A. (i) Stressed + Stressed, (ii) Stressed + Unstressed + Unstressed, (iii) Unstressed + Unstressed + Stressed, (iv) Unstressed + Stressed
B. (i) Unstressed + Stressed, (ii) Stressed + Unstressed + Unstressed, (iii) Unstressed + Unstressed + Stressed, (iv) Stressed + Stressed
C. (i) Stressed + Stressed, (ii) Unstressed + Stressed + Unstressed, (iii) Stressed + Unstressed + Unstressed, (iv) Unstressed + Stressed
D. (i) Unstressed + Stressed, (ii) Stressed + Unstressed, (iii) Unstressed + Unstressed + Stressed, (iv) Stressed + Stressed
50. The Spenserian stanza has the following rhyme scheme:
A. ababbcbcc
B. ababccdd
C. ababcdcdee
D. ababacdc
Overview
This set of 50 multiple-choice questions tests English Literature and proceeds in a clear, chronological order.
It begins with foundational authors like Chaucer, Sidney, and Shakespeare.
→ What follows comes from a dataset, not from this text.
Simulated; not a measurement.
{"formula": "Bi3InTa4O16", "space_group": "P1", "property": "electric field gradients and quadrupole couplings", "method": {"name": "r²SCAN", "program": "dft", "known_error": "In our tests on 74 crystals, 83 quadrupole couplings of various elements lay typically 10% from the measured ones, and within 25% four times in five, though small ones can be far off."}, "notes": ["The gradients are for atoms at rest. Vzz is the tensor's principal value of largest size. A coupling is the size of eQVzz/h, for the isotope's tabulated quadrupole moment Q (Stone, IAEA, INDC(NDS)-0833, 2021, and for Bi arXiv:2503.19488). A site's number counts its element's sites in the structure's order. The gradients are calculated with harder PAW data than usual, which can change the gradients at elements other than Bi by about a tenth.", "Spin–orbit coupling is left out, which can move the gradients at and beside Bi, In and Ta. In our tests it moved some heavy elements' by next to nothing, and Bi's in Bi₂Se₃ by over half.", "The remaining notes are on the crystal's structure and ground state.", "With spin–orbit coupling a gap in r²SCAN is usually too narrow, so it needn't be nearer the real one than the gap without."], "caution": "Some of these results are doubtful; see the notes after them.", "values": {"sites": {"Bi1": {"Vzz_1e21_V_per_m2": -28.2, "asymmetry": 0.31, "Vzz_axis": "at 36° to its shortest bond (to O)", "isotope": "209Bi", "quadrupole_coupling_size_MHz": 287, "highest_NQR_line_MHz": 47.5}, "Bi2": {"Vzz_1e21_V_per_m2": -22.5, "asymmetry": 0.68, "Vzz_axis": "at 29° to its shortest bond (to O)", "isotope": "209Bi", "quadrupole_coupling_size_MHz": 230, "highest_NQR_line_MHz": 36.8}, "Bi3": {"Vzz_1e21_V_per_m2": 22.1, "asymmetry": 0.71, "Vzz_axis": "at 87° to its shortest bond (to O)", "isotope": "209Bi", "quadrupole_coupling_size_MHz": 225, "highest_NQR_line_MHz": 36.0}, "In": {"Vzz_1e21_V_per_m2": -8.34, "asymmetry": 0.77, "isotope": "115In", "quadrupole_coupling_size_MHz": 156, "highest_NQR_line_MHz": 24.6}, "Ta1": {"Vzz_1e21_V_per_m2": 11.4, "asymmetry": 0.83, "isotope": "181Ta", "quadrupole_coupling_size_MHz": 876, "highest_NQR_line_MHz": 174}, "Ta2": {"Vzz_1e21_V_per_m2": 13.4, "asymmetry": 0.33, "isotope": "181Ta", "quadrupole_coupling_size_MHz": 1025, "highest_NQR_line_MHz": 217}, "Ta3": {"Vzz_1e21_V_per_m2": 6.76, "asymmetry": 0.29, "isotope": "181Ta", "quadrupole_coupling_size_MHz": 518, "highest_NQR_line_MHz": 110}, "Ta4": {"Vzz_1e21_V_per_m2": 12.1, "asymmetry": 0.05, "isotope": "181Ta", "quadrupole_coupling_size_MHz": 926, "highest_NQR_line_MHz": 198}, "O1": {"Vzz_1e21_V_per_m2": -2.21, "asymmetry": 0.47, "isotope": "17O", "quadrupole_coupling_size_MHz": 1.37, "highest_NQR_line_MHz": 0.395}, "O2": {"Vzz_1e21_V_per_m2": -2.37, "asymmetry": 0.69, "isotope": "17O", "quadrupole_coupling_size_MHz": 1.47, "highest_NQR_line_MHz": 0.408}, "O3": {"Vzz_1e21_V_per_m2": -2.96, "asymmetry": 0.79, "isotope": "17O", "quadrupole_coupling_size_MHz": 1.83, "highest_NQR_line_MHz": 0.502}, "O4": {"Vzz_1e21_V_per_m2": 4.21, "asymmetry": 0.59, "isotope": "17O", "quadrupole_coupling_size_MHz": 2.61, "highest_NQR_line_MHz": 0.738}, "O5": {"Vzz_1e21_V_per_m2": 3.42, "asymmetry": 0.25, "isotope": "17O", "quadrupole_coupling_size_MHz": 2.12, "highest_NQR_line_MHz": 0.627}, "O6": {"Vzz_1e21_V_per_m2": 5.92, "asymmetry": 0.52, "isotope": "17O", "quadrupole_coupling_size_MHz": 3.67, "highest_NQR_line_MHz": 1.05}, "O7": {"Vzz_1e21_V_per_m2": -2.6, "asymmetry": 0.44, "isotope": "17O", "quadrupole_coupling_size_MHz": 1.61, "highest_NQR_line_MHz": 0.466}, "O8": {"Vzz_1e21_V_per_m2": -1.33, "asymmetry": 0.99, "isotope": "17O", "quadrupole_coupling_size_MHz": 0.825, "highest_NQR_line_MHz": 0.219}, "O9": {"Vzz_1e21_V_per_m2": -1.85, "asymmetry": 0.21, "isotope": "17O", "quadrupole_coupling_size_MHz": 1.15, "highest_NQR_line_MHz": 0.341}, "O10": {"Vzz_1e21_V_per_m2": -1.68, "asymmetry": 0.39, "isotope": "17O", "quadrupole_coupling_size_MHz": 1.04, "highest_NQR_line_MHz": 0.304}, "O11": {"Vzz_1e21_V_per_m2": -3.34, "asymmetry": 0.49, "isotope": "17O", "quadrupole_coupling_size_MHz": 2.07, "highest_NQR_line_MHz": 0.596}, "O12": {"Vzz_1e21_V_per_m2": 1.93, "asymmetry": 0.46, "isotope": "17O", "quadrupole_coupling_size_MHz": 1.19, "highest_NQR_line_MHz": 0.345}, "O13": {"Vzz_1e21_V_per_m2": 1.77, "asymmetry": 0.4, "isotope": "17O", "quadrupole_coupling_size_MHz": 1.09, "highest_NQR_line_MHz": 0.319}, "O14": {"Vzz_1e21_V_per_m2": -1.51, "asymmetry": 0.47, "isotope": "17O", "quadrupole_coupling_size_MHz": 0.933, "highest_NQR_line_MHz": 0.269}, "O15": {"Vzz_1e21_V_per_m2": -4.84, "asymmetry": 0.62, "isotope": "17O", "quadrupole_coupling_size_MHz": 3.0, "highest_NQR_line_MHz": 0.845}, "O16": {"Vzz_1e21_V_per_m2": -3.37, "asymmetry": 0.87, "isotope": "17O", "quadrupole_coupling_size_MHz": 2.08, "highest_NQR_line_MHz": 0.563}}}, "structure": {"cell": {"a": 5.472, "b": 7.705, "c": 7.649, "alpha": 101.53, "beta": 92.48, "gamma": 90.76}, "sites": [["Bi", "1a", 0, 0, 0], ["Bi", "1a", 0.0399, 0.4874, 0.9434], ["Bi", "1a", 0.5339, 0.7375, 0.7045], ["In", "1a", 0.5663, 0.2466, 0.6493], ["Ta", "1a", 0.0381, 0.938, 0.5003], ["Ta", "1a", 0.0585, 0.4324, 0.4807], ["Ta", "1a", 0.503, 0.8035, 0.1697], ["Ta", "1a", 0.5316, 0.303, 0.1474], ["O", "1a", 0.1329, 0.675, 0.5012], ["O", "1a", 0.192, 0.8975, 0.2681], ["O", "1a", 0.2404, 0.2465, 0.995], ["O", "1a", 0.2803, 0.8009, 0.9305], ["O", "1a", 0.2771, 0.4327, 0.7117], ["O", "1a", 0.347, 0.0137, 0.6253], ["O", "1a", 0.3628, 0.3231, 0.3829], ["O", "1a", 0.4224, 0.558, 0.1527], ["O", "1a", 0.5867, 0.0624, 0.1553], ["O", "1a", 0.7207, 0.8275, 0.3706], ["O", "1a", 0.7168, 0.2862, 0.9218], ["O", "1a", 0.7372, 0.7479, 0.9792], ["O", "1a", 0.8029, 0.4847, 0.6606], ["O", "1a", 0.8545, 0.4011, 0.2671], ["O", "1a", 0.8653, 0.928, 0.7198], ["O", "1a", 0.9151, 0.1717, 0.5035]], "relaxed_in": "r²SCAN", "starting_structure": "a calculated one from the Materials Project"}, "ground_state": {"method": "r²SCAN", "program": "dft", "energy_above_hull_meV_per_atom": 29, "magnetic_order": "none"}, "notes_on_the_results": {"notes": ["By Löwdin's projections, Bi1's p orbital along the axis of Vzz holds 0.56 electrons, and the two across it 0.49 each on average; Bi2's p orbital along the axis of Vzz holds 0.54 electrons, and the two across it 0.49 each on average; Bi3's p orbital along the axis of Vzz holds 0.48 electrons, and the two across it 0.52 each on average. These counts move charge from anions to cations, so they compare only between sites with like neighbours, and to about 0.03 electron. In our tests an imbalance of under 0.2 electron followed the gradient poorly.", "Where the asymmetry is near 1, Vzz's sign and axis say little.", "The remaining notes are on the crystal's structure and ground state.", "Without spin–orbit coupling, a wide gap in r²SCAN of an oxide of Bi is typically within about 10% of the measured edge of absorption."]}, "run_times": {"this_property": ["r²SCAN single point with electric field gradients (24 atoms, 128 k-points, 800 eV cutoff): 99 s on 16 vCPUs (AMD EPYC).", "r²SCAN single point (24 atoms, 128 k-points): 48 s on 16 vCPUs (AMD EPYC).", "Together these used 39 vCPU-minutes."]}}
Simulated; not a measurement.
{"material": "amorphous Sc₀.₇Mg₀.₃O₁.₃₅ on monolayer WS₂", "family": "amorphous insulators on monolayer channels", "design": {"channel": "WS2", "host": "Sc", "guest": "Mg", "share": 0.3, "nitrogen": 0}, "what": "one periodic stack of amorphous Sc₀.₇Mg₀.₃O₁.₃₅ and monolayer WS₂, with two interfaces", "formula": "Mg16Sc38W12H8O77S24", "method": "A stack is periodic, with one perfect trigonal prismatic sheet of 12 formula units between the two faces of a film of the insulator. The film was melted and quenched alone by the learned potential PET-MAD, with every mass set to 25 u, and four hydrogens on each face, which extra anions balance (two H₂O in an oxide). Restraints kept it within 21 Å, the anions apart, and each hydrogen on an anion near its face. That potential, with D3's dispersion, laid the sheet on the film and set the stack's height. Then r²SCAN+rVV10 relaxed its atoms for up to about eight steps at Γ, and r²SCAN at one other k-point lined up the sheet and the film's middle by the potentials at their atoms. The insulator's edges are medians over 6 cells of the glass alone, which PET-MAD quenched and r²SCAN relaxed. They are from PBE0 with 1/ε∞ of exact exchange, in one snapshot of PET-MAD's zero-point and 300 K vibrations. The sheet is cut from the 2H crystal, as r²SCAN+rVV10 relaxes that. Its edges are the free sheet's in HSE06, each moved as spin–orbit coupling moves r²SCAN's. The code is our DFT code, but for the crystal, the spin–orbit shifts and the glass's ε∞, which are VASP's.", "check_against_measurements": {"summary": "This method failed its check, against 20 barriers for holes by photoemission on MoS₂ and WS₂ of one or more layers. A change of insulator was 1.31 eV off (root mean square), where 0.5 was allowed and predicting no change gives 1.28. The values were 1.0 eV off, and the worst, one each of TiO₂ and ZnO, 2.5 eV. Three changes of channel on silica were 0.95 eV off, against 0.57. Six conduction edges by internal photoemission were from 0.4 eV too low to 1.4 eV too high. These figures are from before hydrogen was tethered to the anions in the melt. The channel's gap, which the barrier for electrons subtracts, is unchecked, as are the density, the permittivity and the bonds.", "properties": {}}, "caveats": ["The barriers rest on the dipoles of the film's faces, which the potential and the assumed amount of hydrogen set, and the standard errors leave that out. The potential feels no long-range field, and nothing keeps a film unpolarised. So a stack's barriers are for the film's middle, between faces whose own can differ by 2 eV. An insulator that is grown on a sheet may meet it quite differently, and its screening of the sheet's gap isn't included.", "A stack has a gap if r²SCAN gives it over 0.3 eV at its one k-point. The others are averaged in, and the mean is unsound if they are the majority.",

The quiz then moves to the 17th century, covering Milton, Dryden, and Andrew Marvell. It continues with 18th-century writers such as Pope and Goldsmith, as well as the rise of the Gothic novel.
The Romantic period is tested with questions on Wordsworth, Shelley, and Jane Austen. The Victorian era is represented by authors such as Hardy, Brontë, and Oscar Wilde.
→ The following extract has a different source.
0.6057, 0.1647, 0.4502], ["O", 0.6905, 0.1385, 0.6021], ["O", 0.5649, 0.2818, 0.6617], ["Al", 0.6842, 0.6867, 0.7242], ["O", 0.6518, 0.3969, 0.8336], ["Al", 0.6105, 0.7872, 0.5751], ["O", 0.4378, 0.0229, 0.483], ["O", 0.2426, 0.3129, 0.7263], ["O", 0.2539, 0.5578, 0.9574], ["O", 0.4311, 0.1617, 0.5938], ["Al", 0.8237, 0.2182, 0.7557], ["Mg", 0.2928, 0.5151, 0.7828], ["O", 0.8572, 0.2214, 0.4849], ["O", 0.0987, 0.7738, 0.6772], ["O", 0.4301, 0.0584, 0.82], ["Al", 0.4163, 0.571, 0.7029], ["Al", 0.1985, 0.1627, 0.7076], ["O", 0.3224, 0.1549, 0.6697], ["O", 0.729, 0.5473, 0.6944], ["Al", 0.1312, 0.9447, 0.7782], ["O", 0.8646, 0.8836, 0.99], ["O", 0.2088, 0.1508, 0.5588], ["Mg", 0.1966, 0.7482, 0.8291], ["Mg", 0.0987, 0.6302, 0.7419], ["O", 0.8151, 0.2141, 0.8904], ["Al", 0.3865, 0.3142, 0.7541], ["O", 0.211, 0.9329, 0.8267], ["O", 0.156, 0.7923, 0.7617], ["O", 0.0966, 0.4676, 0.8853], ["O", 0.6766, 0.0262, 0.8709], ["Mg", 0.8259, 0.0261, 0.5886], ["O", 0.7579, 0.6529, 0.8521], ["O", 0.0953, 0.8075, 0.5849], ["O", 0.8701, 0.339, 0.9768], ["Al", 0.6323, 0.6617, 0.5008], ["Al", 0.3075, 0.03, 0.8535], ["O", 0.7647, 0.0242, 0.4793], ["O", 0.7316, 0.4028, 0.5233], ["O", 0.5415, 0.0231, 0.6653], ["O", 0.3682, 0.8629, 0.9827], ["Mg", 0.3915, 0.0389, 0.7633], ["Al", 0.7082, 0.2765, 0.6308], ["Al", 0.3424, 0.8732, 0.6015], ["Mg", 0.0965, 0.2045, 0.5173], ["O", 0.2008, 0.5471, 0.5409], ["O", 0.1083, 0.5686, 0.6171], ["Mg", 0.9474, 0.3423, 0.8914], ["Al", 0.0212, 0.6499, 0.6552], ["O", 0.8421, 0.266, 0.6612], ["O", 0.1906, 0.2965, 0.4773], ["Mg", 0.4323, 0.1354, 0.9212], ["O", 0.6584, 0.4378, 0.9519], ["O", 0.7287, 0.3488, 0.7479], ["O", 0.3035, 0.9218, 0.547], ["O", 0.9608, 0.0558, 0.551], ["O", 0.2259, 0.9913, 0.6189], ["O", 0.0235, 0.5299, 0.6938], ["Mg", 0.0769, 0.9149, 0.6417], ["Mg", 0.8242, 0.9686, 0.7668], ["O", 0.0446, 0.1901, 0.9501], ["Al", 0.5115, 0.86, 0.6852], ["O", 0.5373, 0.1942, 0.9677], ["O", 0.1207, 0.5001, 0.7853], ["O", 0.4015, 0.9638, 0.8938], ["O", 0.2389, 0.3267, 0.621], ["Mg", 0.9421, 0.5898, 0.8607], ["O", 0.3744, 0.4002, 0.4474], ["O", 0.3487, 0.6618, 0.8058], ["Mg", 0.6772, 0.1998, 0.8468], ["O", 0.3756, 0.3616, 0.8075], ["O", 0.2176, 0.051, 0.7468], ["Mg", 0.397, 0.8581, 0.5016], ["Al", 0.8754, 0.3725, 0.5061], ["Al", 0.0219, 0.8509, 0.8974], ["O", 0.5397, 0.5323, 0.8821], ["Mg", 0.1184, 0.4633, 0.4949], ["O", 0.504, 0.9163, 0.59], ["Mg", 0.3029, 0.8381, 0.9231], ["O", 0.2364, 0.1543, 0.882], ["O", 0.036, 0.2765, 0.8345], ["Al", 0.6474, 0.477, 0.5602], ["Mg", 0.4916, 0.5102, 0.943], ["O", 0.3776, 0.8184, 0.6558], ["O", 0.999, 0.7527, 0.9427], ["O", 0.6804, 0.8167, 0.6836], ["O", 0.9589, 0.3046, 0.7478], ["Mg", 0.2005, 0.3258, 0.8589], ["O", 0.9493, 0.4673, 0.4682], ["O", 0.751, 0.077, 0.9544], ["Al", 0.9023, 0.0611, 0.5011], ["Mg", 0.1352, 0.9702, 0.5597], ["O", 0.5225, 0.557, 0.4795], ["O", 0.3053, 0.7225, 0.4789], ["O", 0.4285, 0.893, 0.7332], ["O", 0.4789, 0.489, 0.5705], ["Mg", 0.5378, 0.9486, 0.8524], ["O", 0.5172, 0.6888, 0.7164], ["O", 0.5326, 0.2548, 0.885], ["O", 0.8224, 0.0926, 0.7212], ["Al", 0.265, 0.1558, 0.6142], ["Mg", 0.444, 0.6676, 0.8574], ["Al", 0.5511, 0.057, 0.6101], ["O", 0.8415, 0.4772, 0.8953], ["Mg", 0.9512, 0.1089, 0.833], ["O", 0.9344, 0.9854, 0.8852], ["Al", 0.7956, 0.8431, 0.6452], ["O", 0.5539, 0.7872, 0.8254], ["O", 0.7427, 0.7089, 0.4682], ["O", 0.282, 0.0936, 0.9623], ["O", 0.5333, 0.7689, 0.5245], ["O", 0.4602, 0.4437, 0.7326], ["O", 0.6902, 0.6308, 0.5518], ["O", 0.468, 0.1849, 0.7386], ["O", 0.6651, 0.5948, 0.7739], ["O", 0.4061, 0.5134, 0.6514], ["O", 0.2665, 0.5965, 0.7173], ["O", 0.3327, 0.7029, 0.585], ["Al", 0.4767, 0.1584, 0.6849], ["Mg", 0.6154, 0.4058, 0.7067], ["Mg", 0.3664, 0.0886, 0.5365], ["Al", 0.9112, 0.1212, 0.6771], ["O", 0.8727, 0.7019, 0.6427], ["Mg", 0.8848, 0.4181, 0.7041], ["O", 0.9858, 0.9932, 0.7878], ["Mg", 0.1974, 0.444, 0.6785], ["O", 0.8951, 0.9787, 0.6456], ["Mg", 0.6813, 0.2585, 0.9344], ["Al", 0.6947, 0.7211, 0.8093], ["O", 0.9053, 0.8646, 0.4411], ["Mg", 0.1285, 0.4163, 0.5824], ["Al", 0.8003, 0.0543, 0.9025], ["Mg", 0.456, 0.7616, 0.7731], ["O", 0.6975, 0.4255, 0.6101], ["O", 0.0381, 0.0427, 0.4724], ["Mg", 0.4244, 0.3547, 0.6163], ["O", 0.3349, 0.4271, 0.8854], ["O", 0.1248, 0.5993, 0.4467], ["O", 0.4047, 0.3883, 0.9873], ["Mg", 0.3742, 0.593, 0.5202], ["O", 0.7377, 0.8724, 0.5941], ["O", 0.1495, 0.9333, 0.9183], ["O", 0.5105, 0.6794, 0.9604], ["O", 0.5783, 0.6859, 0.6183], ["Al", 0.4754, 0.3856, 0.8577], ["Al", 0.0103, 0.3864, 0.793], ["O", 0.0374, 0.742, 0.8579], ["Al", 0.1713, 0.6695, 0.5783], ["O", 0.7916, 0.1431, 0.802], ["Al", 0.1579, 0.0915, 0.9271], ["Al", 0.2288, 0.5421, 0.9034], ["O", 0.0132, 0.3576, 0.5374], ["O", 0.2867, 0.6905, 0.8873]]}, "structure_after_r2scan": {"lattice_angstrom": [[10.99, 0.0, 0.0], [0.0, 10.99, 0.0], [0.0, 0.0, 31.955]], "sites_fractional": [["Si", 0.9959, 0.9691, 0.4261], ["Si", 0.266, 0.2974, 0.4295], ["Si", 0.9995, 0.5202, 0.4215], ["Si", 0.2355, 0.6921, 0.4318], ["Si", 0.5031, 0.0469, 0.436], ["Si", 0.7514, 0.1417, 0.4482], ["Si", 0.4919, 0.4815, 0.43], ["Si", 0.7835, 0.7754, 0.4269], ["Ge", 0.1167, 0.3772, 0.3834], ["Si", 0.373, 0.1443, 0.3892], ["Ge", 0.1452, 0.8601, 0.3907], ["Si", 0.3828, 0.6162, 0.3859], ["Ge", 0.6513, 0.3614, 0.3966], ["Si", 0.8748, 0.1105, 0.3884], ["Ge", 0.6163, 0.8846, 0.3948], ["Si", 0.8713, 0.637, 0.3809], ["Si", 0.9926, 0.2434, 0.3443], ["Ge", 0.257, 0.0045, 0.3459], ["Si", 0.0077, 0.7545, 0.3427], ["Ge", 0.2516, 0.5012, 0.3413], ["Si", 0.5088, 0.2604, 0.3463], ["Ge", 0.7446, 0.9963, 0.3439], ["Si", 0.5008, 0.7538, 0.3459], ["Ge", 0.7443, 0.4971, 0.3441], ["Si", 0.1236, 0.1264, 0.3009], ["Si", 0.3764, 0.3736, 0.3009], ["Si", 0.1236, 0.6264, 0.3009], ["Si", 0.3764, 0.8736, 0.3009], ["Si", 0.6236, 0.1264, 0.3009], ["Si", 0.8764, 0.3736, 0.3009], ["Si", 0.6236, 0.6264, 0.3009], ["Si", 0.8764, 0.8736, 0.3009], ["Si", 0.9986, 0.0014, 0.2589], ["Si", 0.2514, 0.2486, 0.2589], ["Si", 0.9986, 0.5014, 0.2589], ["Si", 0.2514, 0.7486, 0.2589], ["Si", 0.4986, 0.0014, 0.2589], ["Si", 0.7514, 0.2486, 0.2589], ["Si", 0.4986, 0.5014, 0.2589], ["Si", 0.7514, 0.7486, 0.2589], ["Ge", 0.1236, 0.3736, 0.2159], ["Si", 0.3764, 0.1264, 0.2159], ["Ge", 0.1236, 0.8736, 0.2159], ["Si", 0.3764, 0.6264, 0.2159], ["Ge", 0.6236, 0.3736, 0.2159], ["Si", 0.8764, 0.1264, 0.2159], ["Ge", 0.6236, 0.8736, 0.2159], ["Si", 0.8764, 0.6264, 0.2159], ["Si", 0.9986, 0.2486, 0.172], ["Ge", 0.2514, 0.0014, 0.172], ["Si", 0.9986, 0.7486, 0.172], ["Ge", 0.2514, 0.5014, 0.172], ["Si", 0.4986, 0.2486, 0.172], ["Ge", 0.7514, 0.0014, 0.172], ["Si", 0.4986, 0.7486, 0.172], ["Ge", 0.7514, 0.5014, 0.172], ["Si", 0.1236, 0.1264, 0.129], ["Si", 0.3764, 0.3736, 0.129], ["Si", 0.1236, 0.6264, 0.129], ["Si", 0.3764, 0.8736, 0.129], ["Si", 0.6236, 0.1264, 0.129], ["Si", 0.8764, 0.3736, 0.129], ["Si", 0.6236, 0.6264, 0.129], ["Si", 0.8764, 0.8736, 0.129], ["Si", 0.0056, 0.9959, 0.0868], ["Si", 0.2451, 0.2502, 0.0864], ["Si", 0.9986, 0.4999, 0.0827], ["Si", 0.2458, 0.7504, 0.0862], ["Si", 0.5047, 0.9975, 0.0885], ["Si", 0.7566, 0.2441, 0.0891], ["Si", 0.5023, 0.5, 0.088], ["Si", 0.7486, 0.7453, 0.083], ["Ge", 0.1149, 0.3625, 0.0371], ["Si", 0.3831, 0.1279, 0.05], ["Ge", 0.1158, 0.8664, 0.0384], ["Si", 0.3762, 0.6264, 0.047], ["Ge", 0.6263, 0.3632, 0.0483], ["Si", 0.8856, 0.1257, 0.0465], ["Ge", 0.6118, 0.8696, 0.04], ["Si", 0.8749, 0.6224, 0.0359], ["Si", 0.9754, 0.2458, 0.9928], ["Ge", 0.2775, 0.9903, 0.0069], ["Si", 0.9641, 0.7717, 0.9908], ["Ge", 0.2766, 0.4789, 0.0032], ["Si", 0.4853, 0.2599, 0.005], ["Ge", 0.7654, 0.9937, 0.0058], ["Si", 0.4663, 0.7577, 0.9978], ["Ge", 0.7546, 0.4628, 0.9974], ["Mg", 0.2399, 0.7862, 0.7016], ["O", 0.8676, 0.4742, 0.8027], ["O", 0.0526, 0.1216, 0.6751], ["Al", 0.4334, 0.5927, 0.6059], ["Mg", 0.717, 0.5772, 0.6331], ["Al", 0.7157, 0.4464, 0.7887], ["O", 0.7319, 0.7899, 0.7629], ["Al", 0.6809, 0.5077, 0.8745], ["O", 0.6029, 0.1557, 0.4477], ["O", 0.6776, 0.1239, 0.5994], ["O", 0.5501, 0.2659, 0.6579], ["Al", 0.6672, 0.6728, 0.7222], ["O", 0.6365, 0.3922, 0.8331], ["Al", 0.6001, 0.7732, 0.574], ["O", 0.4339, 0.011, 0.4798], ["O", 0.228, 0.3045, 0.7207], ["O", 0.2803, 0.5335, 0.951], ["O", 0.4191, 0.1461, 0.5905], ["Al", 0.8054, 0.2033, 0.7571], ["Mg", 0.2735, 0.4891, 0.8052], ["O", 0.8528, 0.21, 0.4824], ["O", 0.0822, 0.7659, 0.6734], ["O", 0.4148, 0.0484, 0.8181], ["Al", 0.4011, 0.5598, 0.6989], ["Al", 0.184, 0.1535, 0.704], ["O", 0.3066, 0.1397, 0.6657], ["O", 0.7162, 0.5333, 0.6932], ["Al", 0.1167, 0.9365, 0.7759], ["O", 0.8636, 0.8778, 0.9862], ["O",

The 20th century includes Modernists such as T.S. Eliot and D.H. Lawrence, as well as post-war writers such as Seamus Heaney.
The list also features major international and post-colonial authors, such as Toni Morrison, Margaret Atwood, and V.S. Naipaul. The final questions shift to literary theory (Aristotle, Coleridge, New Historicism) and the technical definitions of poetic metre and stanzas.